**EXERCISE**
Nothing outside the range is wanted. Repeat exactly the lines below from the one with "In experiments on" through the one with "Within PET-OMat-S (machine-learned potential), orthorhombic".

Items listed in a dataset
monoclinic ZnGa2SeS3 [Cm, no. 8] was studied in DFT-r2SCAN, where its average volume per atom equals 21.6 A^3/atom.
Mg2ZnSeTe2 [I-4m2] was studied in DFT-HSE06, where its average volume per atom equals 29.6 A^3/atom.
rhombohedral Sr2AsBr [R-3m, no. 166] was studied in vdW-DF-cx, where its average volume per atom equals 32.2 A^3/atom.
Within GFN1-xTB (tight binding), monoclinic ordered W0.5Mo0.5S2 [Cm, no. 8] (remark: doubtful: it relaxed to a cell whose proportions differ from the given one's by over 8%) is found to have an average volume per atom of 17.2 A^3/atom.
rhombohedral NaAgF6 [R-3, no. 148] (+2% uniaxial strain along [1-100]) was studied in DFT (LDA), where its average volume per atom equals 12.4 A^3/atom.
Within MACE-MPA-0 (machine-learned potential), MgGa2Si2 [I4/mmm] is found to have an average volume per atom of 18.7 A^3/atom.
Within DFT-PBEsol, cubic YZrIn2 [Fm-3m, no. 225] is found to have an average volume per atom of 23.4 A^3/atom.
hexagonal HfZnNiAl [P6_3mc, no. 186] was studied in HSE12s, where its average volume per atom equals 15.3 A^3/atom.
Within DFT-PBEsol, LiAg2SbS4 [I-4] (-1% uniaxial strain along [110]) is found to have an average volume per atom of 22.5 A^3/atom.
Measurements on NaNbO3 (R-3) find a volume of 12.83 Å³/atom (diffraction). ilmenite-type NaNbO3 [R-3] was studied in r2SCAN+D3(BJ)-ATM, where its average volume per atom equals 12.7 A^3/atom.
Experimentally, ScVO4 (I41/amd) has a volume of 11.79 Å³/atom (296 K, diffraction). Within DFT (LDA), scheelite ScVO4 is found to have an average volume per atom of 9.9 A^3/atom.
BaCaIr2Ge6 [Amm2] (at 6 GPa) was studied in MACE-MPA-0 (machine-learned potential), where its average volume per atom equals 19.7 A^3/atom.
Within r2SCAN+D3(BJ)-ATM, orthorhombic Ge3Si2C [Imm2, no. 44] is found to have an average volume per atom of 17.4 A^3/atom.
La6Sb2Se3S [C2] was studied in HSEsol, where its average volume per atom equals 29.1 A^3/atom.
orthorhombic CsLuGaF7 [Amm2, no. 38] was studied in SOGGA, where its average volume per atom equals 15.0 A^3/atom.
In experiments on unstrained HfN (Fm-3m), the volume is 11.53 Å³/atom (diffraction). Within PET-OMat-S (machine-learned potential), B1 HfN (+1% biaxial strain in the (111) plane) is found to have an average volume per atom of 11.8 A^3/atom.
Experiment gives NbSi2 (P6222) a volume of 14.60 Å³/atom (diffraction). orthorhombic NbSi2 [Cmcm, no. 63] was studied in PET-OMat-S (machine-learned potential), where its average volume per atom equals 15.1 A^3/atom.
TiSiC2 [P3m1] (at 3 GPa) was studied in WC, where its average volume per atom equals 11.4 A^3/atom.
Within PET-OMat-S (machine-learned potential), orthorhombic Y2Fe4SiGe3 [Amm2, no. 38] is found to have an average volume per atom of 15.8 A^3/atom.
Bi2SiO5 [Cmc21] was studied in DFT-PBEsol, where its average volume per atom equals 13.8 A^3/atom.
orthorhombic Cs3RbC4N4 [Fmm2, no. 42] was studied in MACE-MPA-0 (machine-learned potential), where its average volume per atom equals 29.8 A^3/atom.
Within DFT-r2SCAN, tetragonal NbCrC2 [P4/mmm, no. 123] is found to have an average volume per atom of 10.4 A^3/atom.
Within DFT-HSE06, W2AuPd3 [Pmm2] is found to have an average volume per atom of 15.1 A^3/atom.
Within DFT-r2SCAN, trigonal ScGa4AlAs6 [P3m1, no. 156] is found to have an average volume per atom of 23.7 A^3/atom.
Within DFT-PBEsol, monoclinic Pt5Ge [C2/m, no. 12] is found to have an average volume per atom of 15.1 A^3/atom.
monoclinic Ga3AlNAs3 [Pm, no. 6] was studied in DFT-PBEsol, where its average volume per atom equals 19.1 A^3/atom.
Within DFT (LDA), tetragonal MgAg2SnSe4 [I-42m, no. 121] is found to have an average volume per atom of 26.2 A^3/atom.
tetragonal AgZn2GaSe4 [I-42m, no. 121] (+1.2% uniaxial strain along [110]) was studied in DFT-r2SCAN, where its average volume per atom equals 23.9 A^3/atom.
tetragonal Mg2SiTe4 [I-42m, no. 121] was studied in DFT-PBEsol, where its average volume per atom equals 33.5 A^3/atom.
hexagonal ordered Ti0.75Hf0.25 [P6_3/mmc, no. 194] was studied in DFT-HSE06, where its average volume per atom equals 18.6 A^3/atom.
Within PET-OMat-S (machine-learned potential), monoclinic Sc2ZrPdPt2 [C2/c, no. 15] is found to have an average volume per atom of 19.1 A^3/atom.
Within mBEEF, cubic TaPtAl [F-43m, no. 216] is found to have an average volume per atom of 17.8 A^3/atom.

**PROBLEM SOLUTION**
In experiments on unstrained HfN (Fm-3m), the volume is 11.53 Å³/atom (diffraction). Within PET-OMat-S (machine-learned potential), B1 HfN (+1% biaxial strain in the (111) plane) is found to have an average volume per atom of 11.8 A^3/atom.
Experiment gives NbSi2 (P6222) a volume of 14.60 Å³/atom (diffraction). orthorhombic NbSi2 [Cmcm, no. 63] was studied in PET-OMat-S (machine-learned potential), where its average volume per atom equals 15.1 A^3/atom.
TiSiC2 [P3m1] (at 3 GPa) was studied in WC, where its average volume per atom equals 11.4 A^3/atom.
Within PET-OMat-S (machine-learned potential), orthorhombic Y2Fe4SiGe3 [Amm2, no. 38] is found to have an average volume per atom of 15.8 A^3/atom.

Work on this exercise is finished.